Task instructions ::
1. According to the text on the expanded xAPI search API, what are strings automatically treated as?
2. List each different operator beginning with a dollar sign that appears in the text on the expanded xAPI search API.
3. Decide whether each statement agrees with the text on the expanded xAPI search API, answering yes or no and quoting the deciding words: (a) The searches are based on standard MongoDB search operators. (b) Loose JSON formatting can be used even when the LRS does not enable it. (c) The search that names Harriet Chapman and Pearl Drake also looks for a scaled score less than .75.

Text provided ::
++++++++++++++++++++

The xAPI search interface from the official specification can be somewhat.... limiting. Our expanded search API gives you the language you need to express complex queries. Based on standard MongoDB search operators, your search can look something like this:

Find statements where the actor name is either "Harriet Chapman" or "Pearl Drake", or where the scaled score is greater than .75.

{
    "$or":[ 
            { "actor.name": 
                { $in: ["Harriet Chapman",
                        "Pearl Drake"]}
            },
            { "result.score.scaled": 
                { "$gt": 0.75 }
            }
    ]
}

Find statements where the value of the extension field "https://w3id.org/device-type" includes "Mobile" and the actor name contains "Henrietta". Strings are automatically treated as regular expressions.

{

    "context.extensions.https://w3id.org/device-type":"Mobile",
    "actor.name":"Henrietta"

}

You can have multiple conditions on the same field with the $and operator. When your LRS enables it, you can also use loose JSON formatting. Notice the lack of quotations? This finds statements where the scaled score is between .75 and 80.

++++++++++++++++++++

Data extract ::

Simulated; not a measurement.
{"formula": "C4H7N8NaO3", "space_group": "P-1", "property": "Seebeck coefficient against doping and temperature", "of": {"carriers": "holes"}, "method": {"name": "Boltzmann equation at a constant relaxation time, on HSE06's bands with spin–orbit coupling, as our own script fitted them to its levels and r²SCAN's", "program": "The DFT code and BoltzTraP2 26.3.1", "known_error": "In our only tests with gaps over 1 eV in r²SCAN, on three oxides and TiCoSb, whose gaps reach 2.2 eV, it fell short of all 14 measured coefficients, typically by a third."}, "notes": ["BoltzTraP2 interpolated the bands from 204 k-points that symmetry leaves distinct, and misses further points near the edges by about 1 meV.", "Each mass is that of one parabolic band with as many holes and the same conductivity or Seebeck coefficient.", "While one sign of carrier conducts, the coefficient depends on how the relaxation time changes with energy, and not on its length. The second set of values has scattering in proportion to the density of states, which in doped crystals missed measurements by more, nearly always falling short, and sometimes had the wrong sign.", "The highest power factor is sought among the dopings of 10¹⁷ to 10²¹ per cm³ that give the coefficient the carriers' own sign, and leave the Fermi level within 0.5 eV of the gap.", "Doping only moves the Fermi level in the static crystal's bands, which is crude at 10²¹ per cm³. Phonon drag and polarons are left out, and whether the crystal can be so doped or so heated isn't calculated.", "The remaining notes are on the crystal's structure and ground state.", "The gap in r²SCAN+rVV10 is typically 20 to 30% too narrow, by our tests."], "caution": "Some of these results are doubtful; see the notes after them.", "values": {"net_doping_per_cm3": [1e+18, 1e+19, 1e+20, 1e+21], "seebeck_coefficient_microvolt_per_K": {"300 K": [708, 510, 311, 112], "600 K": [738, 540, 340, 131], "900 K": [754, 555, 356, 149]}, "seebeck_coefficient_with_scattering_by_density_of_states_microvolt_per_K": {"300 K": [706, 508, 312, 131], "600 K": [749, 550, 351, 144], "900 K": [762, 563, 364, 156]}, "seebeck_coefficient_by_axis_microvolt_per_K": {"best conducting": {"300 K": [720, 521, 323, 121], "600 K": [744, 546, 346, 135], "900 K": [756, 558, 358, 150]}, "second": {"300 K": [658, 459, 258, 35], "600 K": [690, 491, 292, 82], "900 K": [724, 526, 327, 131]}, "third": {"300 K": [626, 428, 228, 19], "600 K": [676, 478, 279, 76], "900 K": [747, 549, 353, 185]}}, "conductivity_over_relaxation_time_1e18_per_ohm_m_s": {"300 K": [0.0033, 0.033, 0.32, 2.9], "600 K": [0.0026, 0.026, 0.25, 2.3], "900 K": [0.0021, 0.021, 0.21, 1.8]}, "conductivity_over_relaxation_time_by_axis_1e18_per_ohm_m_s": {"best conducting": {"300 K": [0.0081, 0.081, 0.81, 7.6], "600 K": [0.0068, 0.068, 0.68, 6.2], "900 K": [0.0057, 0.057, 0.56, 5.1]}, "second": {"300 K": [0.0015, 0.015, 0.14, 0.83], "600 K": [0.00076, 0.0076, 0.073, 0.5], "900 K": [0.00052, 0.0051, 0.05, 0.38]}, "third": {"300 K": [0.00023, 0.0023, 0.021, 0.092], "600 K": [9.7e-05, 0.00097, 0.0092, 0.056], "900 K": [6.6e-05, 0.00066, 0.0064, 0.049]}}, "fermi_level_below_the_valence_band_top_eV": {"300 K": [-0.16, -0.1, -0.04, 0.04], "600 K": [-0.36, -0.24, -0.12, 0.02], "900 K": [-0.57, -0.4, -0.21, -0.01]}, "conductivity_mass_in_electron_masses": {"300 K": [8.6, 8.6, 8.7, 9.9], "600 K": [11, 11, 11, 12], "900 K": [13, 14, 14, 15]}, "seebeck_mass_in_electron_masses": {"300 K": [5.3, 5.3, 5.2, 4.1], "600 K": [3.3, 3.3, 3.3, 2.5], "900 K": [2.5, 2.5, 2.5, 2.0]}, "highest_power_factor_over_relaxation_time_1e10_W_per_m_K2_s": {"300 K": 4.6, "600 K": 4.7, "900 K": 4.5}, "doping_at_that_power_factor_per_cm3": {"300 K": 4e+20, "600 K": 5e+20, "900 K": 6e+20}, "seebeck_coefficient_at_that_power_factor_microvolt_per_K": {"300 K": 185, "600 K": 197, "900 K": 199}, "gap_of_these_bands_eV": 4.62}, "structure": {"cell": {"a": 6.288, "b": 7.208, "c": 10.419, "alpha": 109.17, "beta": 101.6, "gamma": 94.66}, "sites": [["Na", "2i", 0.0627, 0.1878, 0.438], ["C", "2i", 0.1807, 0.7347, 0.8356], ["C", "2i", 0.1904, 0.9535, 0.8798], ["C", "2i", 0.2152, 0.6046, 0.9089], ["C", "2i", 0.2837, 0.6306, 0.055], ["O", "2i", 0.1288, 0.0288, 0.7886], ["O", "2i", 0.2497, 0.9505, 0.5161], ["O", "2i", 0.3859, 0.2798, 0.3811], ["N", "2i", 0.1106, 0.4353, 0.681], ["N", "2i", 0.1176, 0.6225, 0.6969], ["N", "2i", 0.168, 0.4224, 0.8081], ["N", "2i", 0.2625, 0.0605, 0.0144], ["N", "2i", 0.2888, 0.4797, 0.1035], ["N", "2i", 0.3512, 0.805, 0.1599], ["N", "2i", 0.3607, 0.5642, 0.241], ["N", "2i", 0.398, 0.759, 0.2747], ["H", "2i", 0.1654, 0.2811, 0.8162], ["H", "2i", 0.2648, 0.2114, 0.0447], ["H", "2i", 0.3096, 0.892, 0.4347], ["H", "2i", 0.3091, -0.0032, 0.0881], ["H", "2i", 0.3938, 0.391, 0.3472], ["H", "2i", 0.3689, 0.0471, 0.5878], ["H", "2i", 0.5355, 0.2569, 0.4044]], "relaxed_in": "r²SCAN+rVV10", "starting_structure": "a measured one from the Crystallography Open Database"}, "ground_state": {"method": "r²SCAN+rVV10", "program": "dft", "energy_above_hull_meV_per_atom": 183, "magnetic_order": "none"}, "notes_on_the_results": {"notes": ["The holes are so heavy that they may hop rather than move in bands, which the calculation assumes.", "The bands are r²SCAN's, corrected by a fit to HSE06's own levels at 49 k-points. Near the edges the fit misses a point that is left out of it by about 12 meV, on average.", "The bands have a gap of 4.62 eV, against a gap of 3.80 eV in r²SCAN with spin–orbit coupling.", "Within 0.3 eV of their top, the valence bands have maxima at Γ (one valley).", "The values without an axis are for grains of all orientations side by side. In so low a symmetry the axes are the conductivity's principal ones, which are found anew at each doping and temperature. It can conduct under 5% as well along the third as it does at best, so the coefficient there is of little use.", "The remaining notes are on the crystal's structure and ground state.", "The crystal's relaxation moved far from the starting structure.", "Its volume ends 9% smaller and its cell's a ends 7% shorter than in the measured structure from which it began. The calculation leaves out thermal and zero-point expansion."]}, "run_times": {"this_property": ["r²SCAN single point, 2 runs (46 atoms): 9 s (24 k-points) and 21 s (96 k-points) on 16 vCPUs (AMD EPYC).", "r²SCAN single point with band energies, 3 runs (46 atoms, 24 k-points): from 11 s (bands at 30 k-points) to 22 s (bands at 104 k-points) on 16 vCPUs (AMD EPYC), summing to 45 s.", "r²SCAN+SOC single point with band energies, 5 runs (46 atoms, 24 k-points): from 19 s (bands at 7 k-points) to 71 s (bands at 68 k-points) on 16 vCPUs (Intel Xeon), summing to 4.5 min.", "Gaussian-process model of a hybrid's correction to the bands, 4 runs: 2 s each on 4 vCPUs, summing to 8 s.", "HSE06+SOC single point with band energies, 6 runs (46 atoms, 12 k-points, light settings): from 52 s (bands at 6 k-points) to 1.9 min (bands at 9 k-points) on 32 vCPUs, summing to 8.0 min.", "BoltzTraP2, band interpolation and Boltzmann transport (46 atoms, 11 bands, 204 irreducible k-points): 3 s on 4 vCPUs (AMD EPYC).", "BoltzTraP2, band interpolation and search for valleys (46 atoms, 11 bands, 204 irreducible k-points): 2 s on 4 vCPUs (AMD EPYC).", "Together these used 5.8 vCPU-hours."]}}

++++++++++++++++++++

Responses by item number ::
1. Regular expressions.

2. $or, $in, $gt, $and

3.
(a) Yes: "Based on standard MongoDB search operators".
(b) No: "When your LRS enables it, you can also use loose JSON formatting."
(c) No: "or where the scaled score is greater than .75".